**TASK BRIEF**: Which kinds of animal are mentioned by name in the travel article about Iguacu National Park? List all of them.

---------- DOCUMENT PASSAGE

A profusion of rainbows, butterflies and waterfalls awaits travellers to Latin America’s Iguacu National Park. A beautiful force of nature straddling the border between Brazil and Argentina, the vast horse-shoe of falls tumbling into the Iguacu River are cloaked in tropical forest, so that you hear the thunder long before you see it.
And when you see it, you’ll scarcely believe your eyes. Former US first lady Eleanor Roosevelt exclaimed ‘Oh Poor Niagara!’ when she visited.
The falls bisect one of the last remaining tracts of Great Atlantic Rainforest on the frontier with Argentina, Brazil and Paraguay, with friendly rivalry between the Brazilians and Argentines about who’s side of the park is the best.
Chasing waterfalls
On first impressions, Brazil’s Iguacu looks like Jurassic Park, but once off the straight concrete road and tour bus that ferries visitors inside, the experience is much more rustic. Treading the walkways to the foot of the falls, I’m met first by the rambunctious coatimundis, similar to racoons with pointier noses and tails.
Shaded trails fluttering with butterflies slope down the river bank framing the cascades from different viewpoints and culminating in a metal walkway that stretches out into the boulder-strewn river at the base of the Devil’s Throat. After a few moments, I’m drenched in spray – a welcome shower in the equatorial heat.
In-park tour operator Macuco Safari offers guided nature trails down to the jetty where speedboats take visitors on ‘wet’ and ‘dry’ tours along the Iguacu River that either go underneath the cascades or just cruise by. Those who – like me – opt for the wet tour get absolutely soaked, and leaving the park at 5pm when the sun has lost its power, I shiver all the way back to the hotel.
The Macuco Safari has electric jeeps available for those who don’t wish to tread the muddy sloping trails through the jungle to see rare flora and fauna such as the funny little flightless macuco bird and the True Love Tree that only blossoms for three weeks a year. My guide Beatrix tells me there are around 35 jaguars roaming the park, but they are famously elusive and usually nocturnal – she has never seen one in five years working there, but we do spot some paw-prints in the sand at the edge of the river’s shore.
Falls from grace
Having crossed the border from Brazil at dawn, I arrived just as the Argentine slice of the park opened. Most of park’s handful of trails and walkways lead through the jungle and wetlands to enormous show-stopping cascades such as The Devil’s Throat and the Two Sisters, but I was saving those for later.
The Macuco Trail – named after a rare flightless bird – cuts through the grasslands and rainforest to an enchanting grotto in a forested grove where a graceful single-drop waterfall plunges 20 metres over a rocky ledge into a pool that’s perfect for swimming.

--------------------
---------- SUPPLIED MATERIAL

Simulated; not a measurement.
{"property": "segregation of a dopant, solute or vacancy to a planar fault", "host": "AlSb", "host_structure": "zinc-blende", "fault": "intrinsic stacking fault on (1 1 1)", "guest": "Cd on a site of Al, at a charge of −1", "series": ["Guests on sites of Al at the intrinsic stacking fault on (1 1 1) in zinc-blende AlSb"], "definition": "A segregation energy is that of the cell with the guest at a site, less that with it at the reference, 13.8 Å from the fault's middle. A negative one means that the fault binds the guest. The cell has a uniform background of opposite charge, and no free carriers. The record is for this charge alone, which needn't be the stable one. The fault is polar: in r²SCAN an electron's potential energy steps by +0.005 eV across it, as the height rises towards the cation face. So a negative guest lies 0.005 eV higher anywhere above the fault, until free carriers screen the step. Its energies are shifted to count from the crystal on the other side, with the repeated cell's own field taken out. Every method takes r²SCAN's step, so they agree more than they otherwise would. The step is uncertain by about 0.01 eV, and so even in its sign, and each energy by half as much from that.", "method": "r²SCAN in VASP 6.6.1, with plane waves and PAW, in a fixed periodic cell of 192 sites, in which the faults lie 29 Å apart and the guest 15.1 Å from its images. The learned potential PET-MAD, which knows no charge, relaxed 20 starts, with the guest or its neighbours pushed off each site. r²SCAN relaxed every atom, from each ideal site, shaken and without symmetry. It took the PAW files Sb_GW, Al and Cd, and our own optimiser moved the atoms. Any Bader charges are critic2's, on VASP's grid, and any moments are within the PAW spheres. The plane waves had a cutoff of 350 eV, with Gaussian smearing of 0.01 eV, and energies are taken to zero width. The k-mesh was 2×2×1, shifted off Γ. Each final structure was run with and without spin, unless it had closed shells and a gap of over 0.4 eV, and the lower state kept. HSE06 and PBEsol repeated the main sites as single points on r²SCAN's structures, at 350 and 350 eV. The structures were scaled by 0.998 for PBEsol, which brings the pure host to that functional's own volume. HSE06 began from r²SCAN's spin, at the one k-point (¼, ¼, ¼) and with a coarser grid for the orbitals, and its energies add r²SCAN's change from those to its own mesh and grid. There is no spin–orbit coupling, and no vibration or temperature. Neighbours are listed out to 3.26 Å, or to 1.22 times the nearest one's distance if that is more. The clean fault's and the perfect crystal's values are from smaller cells, with their own meshes and cutoffs. VASP's warning BRMIX is harmless where it comes from starting a charged cell with neutral atoms' densities.", "known_errors": "No segregation energy has been checked against a measurement. Wider or longer cells moved ten guests' energies by 0.003 eV (3%) on average, and at most by 0.019. A search with about three times the starts, and harder shakes, changed one of 32 cases drawn at random by over 0.01 eV: an interstitial H, by 0.08. None of those guests had a lone pair. Any checks and tests that are quoted were made in another program, our DFT code, on like cells. On 33 cases in semiconductors, the two programs' segregation energies differed on average by 0.005 eV (2%) in r²SCAN and 0.004 (2%) in HSE06, and at most by 0.04 of 1.5 eV.", "segregation_energy_on_the_site_nearest_the_fault's_middle_eV": {"r2SCAN": -0.016, "HSE06": -0.017, "PBEsol": -0.007}, "agreement": "A method is within 0.01 of zero, so the sign is unsure. They span 0.01, or 75% of their mean size.", "sites": [{"height_ang": 0.45, "segregation_energy_eV": {"r2SCAN": -0.016, "HSE06": -0.017, "PBEsol": -0.007}, "r2SCAN": {"without_the_guest": {"stacking": "hexagonal", "neighbours_ang": "3 Sb at 2.679, 1 Sb at 2.688"}, "neighbours_ang": "4 Sb at 2.782", "move_off_the_site_ang": 0.01, "bader_charge_e": 0.3, "gap_on_a_mesh_that_misses_the_band_edges_eV": 1.48}}, {"height_ang": -3.14, "segregation_energy_eV": {"r2SCAN": -0.014, "HSE06": -0.016, "PBEsol": -0.011}, "r2SCAN": {"without_the_guest": {"stacking": "hexagonal", "neighbours_ang": "3 Sb at 2.678, 1 Sb at 2.688"}, "neighbours_ang": "3 Sb at 2.774, 1 Sb at 2.787", "move_off_the_site_ang": 0.01, "bader_charge_e": 0.3, "gap_on_a_mesh_that_misses_the_band_edges_eV": 1.49}}, {"height_ang": 4.03, "segregation_energy_eV": {"r2SCAN": 0.004}, "r2SCAN": {"without_the_guest": {"stacking": "cubic", "neighbours_ang": "4 Sb at 2.676"}, "neighbours_ang": "1 Sb at 2.771, 3 Sb at 2.779", "move_off_the_site_ang": 0.01, "bader_charge_e": 0.3, "gap_on_a_mesh_that_misses_the_band_edges_eV": 1.49}}, {"height_ang": 11.17, "segregation_energy_eV": {"r2SCAN": 0.006}, "r2SCAN": {"without_the_guest": {"stacking": "cubic", "neighbours_ang": "4 Sb at 2.676"}, "neighbours_ang": "3 Sb at 2.772, 1 Sb at 2.777", "move_off_the_site_ang": 0.0, "bader_charge_e": 0.3, "gap_on_a_mesh_that_misses_the_band_edges_eV": 1.49}}, {"height_ang": -13.85, "role": "the reference", "stands_at_eV": 0.0, "r2SCAN": {"without_the_guest": {"stacking": "cubic", "neighbours_ang": "4 Sb at 2.676"}, "neighbours_ang": "4 Sb at 2.773", "move_off_the_site_ang": 0.01, "bader_charge_e": 0.3, "gap_on_a_mesh_that_misses_the_band_edges_eV": 1.49}}], "clean_fault_r2SCAN": {"energy_mJ_per_m2": 29.4, "expansion_along_the_normal_ang": 0.032, "volume_for_each_site_ang3": 29.55}, "perfect_crystal_r2SCAN": {"space_group": "F-43m (216)", "unstrained_cell_to_which_the_indices_refer": {"a_ang": 6.181, "b_ang": 6.181, "c_ang": 6.181, "alpha": 90.0, "beta": 90.0, "gamma": 90.0}, "bulk_modulus_at_fixed_shape_and_sites_GPa": 56, "unstrained_gap_on_its_own_denser_mesh_eV": 1.49}, "structures_r2SCAN": {"about": "The atoms are those nearest the guest, in Å from it, with z along the fault's normal.", "cell_ang": [[13.112, -7.57, 0.0], [0.0, 15.14, 0.0], [0.0, 0.0, 28.58]], "at_a_height_of_0.45_ang": ["Cd 0.000 0.000 0.000", "Sb 2.264 -1.309 -0.946", "Sb -0.003 2.616 -0.946", "Sb -2.267 -1.308 -0.945", "Sb -0.003 0.000 2.783", "Al 4.382 -0.028 -0.031", "Al 2.165 3.811 -0.031", "Al 2.213 -3.784 -0.031", "Al 2.173 -1.257 3.597", "Al -2.172 3.810 -0.031", "Al -0.003 2.512 3.597", "Al -2.220 -3.783 -0.031", "Al -4.388 -0.028 -0.031", "Al -2.179 -1.256 3.596", "Al 2.203 -1.274 -3.595", "Al -0.003 2.548 -3.594", "Al -2.209 -1.274 -3.594", "Sb -0.003 0.000 -4.464"], "at_the_reference": ["Cd 0.000 0.000 0.000", "Sb -2.260 1.305 -0.931", "Sb 2.264 1.304 -0.930", "Sb 0.003 -2.612 -0.930", "Sb 0.003 -0.002 2.774", "Al -2.172 -1.258 3.587", "Al 0.003 2.510 3.587", "Al 2.178 -1.257 3.587", "Al -4.381 0.024 -0.026", "Al -2.210 3.782 -0.026", "Al 2.217 3.782 -0.026", "Al -2.167 -3.811 -0.026", "Al 4.386 0.024 -0.026", "Al 2.173 -3.810 -0.026", "Al -2.210 1.276 -3.570", "Al 2.216 1.276 -3.569", "Al 0.003 -2.557 -3.569"]}, "run_times": ["r²SCAN relaxation of the perfect crystal, in VASP (2 atoms): 139 s on 16 vCPUs (AMD EPYC).", "r²SCAN relaxation of a fault, with single points of it and of the perfect crystal, in VASP, 2 runs (16 to 28 atoms): 606 to 911 s each on 32 vCPUs (AMD EPYC, Intel Xeon).", "a search of a guest's sites and forms on the learned potential PET-MAD (192 atoms): 59 s on 16 vCPUs (Intel Xeon).", "r²SCAN runs of the wide cell without a guest, in VASP, 2 runs (192 atoms): 1,518 to 4,555 s each on 32 vCPUs (AMD EPYC).", "r²SCAN relaxation and single point of a guest at one site, in VASP, 5 runs (192 atoms): 2,268 to 11,855 s each on 32 vCPUs (AMD EPYC, Intel Xeon).", "HSE06 single points on r²SCAN's structures, in VASP, 3 runs (192 atoms): 2,035 to 2,482 s each on 32 vCPUs (AMD EPYC).", "PBEsol search for the perfect crystal's volume, in VASP (2 atoms): 26 s on 16 vCPUs (AMD EPYC).", "PBEsol single points on r²SCAN's structures, in VASP, 3 runs (192 atoms): 368 to 706 s each on 32 vCPUs (AMD EPYC)."]}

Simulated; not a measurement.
{"formula": "KMnCrF6", "space_group": "P-31c", "property": "orbital make-up of the electronic states", "method": {"name": "r²SCAN+U (U = 1.7 eV on Mn and 1 eV on Cr), with Löwdin's projections of the states", "program": "our DFT code", "known_error": "In our tests on eleven compounds of Cr to Ni, VASP's U, which acts on other orbitals than our DFT code's, gave the d states 1 to 9 points more of the valence edge, in one made the lowest empty state another band's, and moved the d states' centre up by up to 0.4 eV and the anion's p down by up to 0.6 in the five where those were compared, while another choice of orbitals often changes a share by 10 to 60% of itself."}, "notes": ["Our DFT code projects the states on free atoms' orbitals, made orthogonal by Löwdin's method, and our own script averages over energy, so counts and shares are approximate.", "A shell's centre is the mean energy of the middle 80% of its filled states, over all its element's atoms, and its marks are the means around their 10% and 90% points. Its count includes its share of the bonds, so a formally empty shell has one too.", "What a shell has below the lowest energy that is counted, as in the 2s bands of N, O and F, is left out, so its count can be short.", "Energies are from the valence-band top, and states are counted down to −12 eV, or −17 for K 3p. A shell may have gaps between its marks, so its centre is a mean and needn't be a level. Weight in a distant band can pull a mark far out, and the centre too.", "The U lowers the filled states of the shell that it acts on and raises the empty ones, so these figures depend on its size.", "The shares of the highest filled and the lowest empty state are means over any states that are degenerate with them. Those within 0.3 eV can differ, since a flatter band nearby can outweigh that state.", "The rest of the states lies in shells that aren't named, such as most elements' outer s, or in no orbital, as between the atoms. Most metals' empty p shells aren't projected on, so their neighbours' counts and shares take in part of that weight.", "The remaining notes are on the crystal's structure and ground state.", "In our tests on five chlorides and bromides, the gap in r²SCAN with a U was up to 1.5 eV too narrow. We have tested no fluoride, whose gap may be several eV too narrow.", "r²SCAN+U can choose the wrong magnetic order, or give one to a crystal that really has none."], "caution": "The crystal's structure or ground state is in some doubt; see the notes after the results.", "structure": {"cell": {"a": 5.43, "c": 11.156}, "sites": [["K", "2b", 0, 0, 0], ["Mn", "2c", "1/3", "2/3", 0.25], ["Cr", "2d", "2/3", "1/3", 0.25], ["F", "12i", 0.0284, 0.3861, 0.6541]], "relaxed_in": "r²SCAN+U (U = 1.7 eV on Mn and 1 eV on Cr)", "starting_structure": "a calculated one from the Alexandria database"}, "values": {"filled_shells": {"K 3p": {"electrons_per_atom": 6.0, "centre_eV": -11.4, "lower_mark_eV": -11.4, "upper_mark_eV": -11.4}, "Mn 3d": {"electrons_per_atom": 5.1, "centre_eV": -1.62, "lower_mark_eV": -4.9, "upper_mark_eV": 0.0}, "Cr 3d": {"electrons_per_atom": 3.9, "centre_eV": -2.51, "lower_mark_eV": -5.5, "upper_mark_eV": -0.5}, "F 2p": {"electrons_per_atom": 5.7, "centre_eV": -4.13, "lower_mark_eV": -5.4, "upper_mark_eV": -2.7}}, "shares_within_0.3_eV_of_the_valence_band_top_percent": {"Mn 3d": 59, "F 2p": 30, "Cr 3d": 9, "the rest": 2}, "shares_within_0.3_eV_of_the_conduction_band_bottom_percent": {"Cr 3d": 73, "F 2p": 20, "the rest": 7}, "shares_of_the_highest_filled_state_percent": {"Mn 3d": 55, "F 2p": 31, "Cr 3d": 12, "the rest": 2}, "shares_of_the_lowest_empty_state_percent": {"Cr 3d": 74, "F 2p": 18, "the rest": 7}, "other_spins_edge_below_the_valence_band_top_eV": 2.96, "other_spins_edge_above_the_conduction_band_bottom_eV": 0.86, "top_and_bottom_have_opposite_spins": false}, "ground_state": {"method": "r²SCAN+U", "program": "our DFT code", "energy_above_hull_meV_per_atom": 10, "magnetic_order": "ferromagnetic", "kind_of_order_is_decided_in_this_method": false}, "notes_on_the_results": {"notes": ["The highest energy at which K 3p holds most of the states is −11.34 eV, and the next band begins 5.40 eV above that.", "The remaining notes are on the crystal's structure and ground state.", "The crystal lies 10 meV per atom above another structure of this formula, one from our own calculations in space group F-43m.", "The magnetic order is undecided, since the lowest states are too close to rank with confidence."]}, "run_times": {"this_property": ["Our DFT code, r²SCAN+U single point with density of states (18 atoms, 108 k-points, 720-point k-mesh for the density of states, spin-polarised): 61 s on 16 vCPUs (Intel Xeon)."]}}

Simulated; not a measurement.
{"formula": "HfPdIn", "space_group": "P-62c", "property": "optical response and colour of a metal", "method": {"name": "r²SCAN", "program": "dft", "known_error": "In our tests on 21 metals, its reflectance near 633 nm missed the measured one by 4 percentage points in the median, but by 19 to 28 in copper, TiN and AuAl₂, and in an earlier test by 38 in VN."}, "notes": ["The spectrum is that of independent particles, without local fields or spin–orbit coupling. The free electrons' damping isn't calculated, but taken as 0.1 eV. The transitions between bands are smeared by 0.1 eV, and their lifetimes, which would smooth peaks and dips, are left out.", "A reflectance is a flat surface's at normal incidence, and the colour is that of its mirror reflection in daylight. They and ε are means over polarisations. The film is free-standing and has that mean ε, and the sunlight is AM1.5G. The sphere is far smaller than the wavelength, and a value for a range is a mean over photon energy. The dip is the lowest clear local minimum from 390 to 750 nm, and its place is only rough.", "The lowest plasmon is taken as the first energy at which ε₁ rises through zero with an ε₂ under 2, or under 5 if that zero is sharp. The strongest peak of energy loss can lie far higher. Over 8 eV ε₁ often grazes zero, so the plasmon can be many eV wide, and another zero could have counted. Its energy hasn't been tested against measurement."], "structure": {"cell": {"a": 7.467, "c": 7.095}, "sites": [["Hf", "6h", 0.0191, 0.4096, 0.25], ["Pd", "2b", 0, 0, 0.25], ["Pd", "4f", "1/3", "2/3", 0.5355], ["In", "6g", 0.73, 0, 0]], "relaxed_in": "r²SCAN", "starting_structure": "a guess, made by putting other elements into another crystal's structure, and relaxing or resizing it with learned potentials"}, "values": {"unscreened_plasma_energy_of_free_electrons_eV": 1.52, "least_unscreened_plasma_energy_over_polarisations_eV": 0.95, "polarisation_of_plasmon_and_onset": "along c", "lowest_plasmon_eV": 12.6, "interband_onset_eV": null, "reflectance_percent": {"450 nm": 49, "550 nm": 57, "633 nm": 53, "650 nm": 53}, "permittivity_at_633_nm": {"ε1": 7.3, "ε2": 24}, "dip_in_reflectance": {"wavelength_nm": 630, "reflectance_percent": 53}, "interband_ε2": {"0.5 eV": 36, "0.75 eV": 29, "1 eV": 29, "1.25 eV": 26, "1.5 eV": 29, "2 eV": 24, "3 eV": 14, "5 eV": 10}, "colour_CIELAB": {"L*": 79, "a*": -4, "b*": 5, "C*": 6}, "sunlight_absorbed_by_an_opaque_piece_percent": 46, "daylight_through_a_10_nm_film_percent": 18, "width_of_hyperbolic_range_eV": 0.0, "absorption_of_a_small_sphere_in_water_um2_per_um3": {"400 to 700 nm": 13, "700 to 1350 nm": 3.5}, "mean_interband_ε2_from_800_to_2500_nm": 29}, "ground_state": {"method": "r²SCAN", "program": "dft", "energy_above_hull_meV_per_atom": 0, "magnetic_order": "none"}, "notes_on_the_results": {"notes": ["The free electrons' plasma energy is 1.52 eV (1.0 across c and 2.3 along c). The plasmon is given for light polarised along c, where the crystal conducts best. That polarisation's ε₁ first rises through zero at 0.71 eV, but with an ε₂ of 28 that is too damped to count as a plasmon. The lowest zero that is sharp, or has little loss, is the plasmon at 12.60 eV.", "Up to 8 eV, the mean ε₂ of the transitions between bands has a local peak of 33 at 1.6 eV. For light polarised along c, the ε₂ of the transitions between bands is already over 1 at 0.3 eV, the lowest energy that is looked at, so no onset is given. A clear window, in which it stays under 1 just above the plasmon, is looked for only where the plasmon lies under 5 eV.", "At 633 nm, depending on the polarisation, it reflects 54% across c and 51% along c, a contrast of 3 points.", "The absorption of a small sphere of it in water has no strong, clear peak between 0.5 and 5 eV, but rises to 50 μm² per μm³ by 5 eV. The sphere's plasmon needs ε₁ near −3.5 and a small ε₂.", "From 2.22 eV to 2.75 eV, ε₁ is negative for one polarisation and positive for another, and that is the widest of several such stretches. But to count as hyperbolic it has to be larger in size than ε₂ in both, and no such range is 0.05 eV wide. Within that stretch it comes nearest at 2.36 eV, where ε is −2.9 + 23i across c and 3.7 + 19i along c."]}, "run_times": {"this_property": ["r²SCAN single point with independent-particle optics (18 atoms, 6×6×6 k-mesh, 331 bands, k·p interpolation between the k-points): 11 min on 4 vCPUs (Intel Xeon)."]}}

--------------------

**ANSWER SPACE**:
- Butterflies
- Coatimundis
- Racoons
- Macuco bird
- Jaguars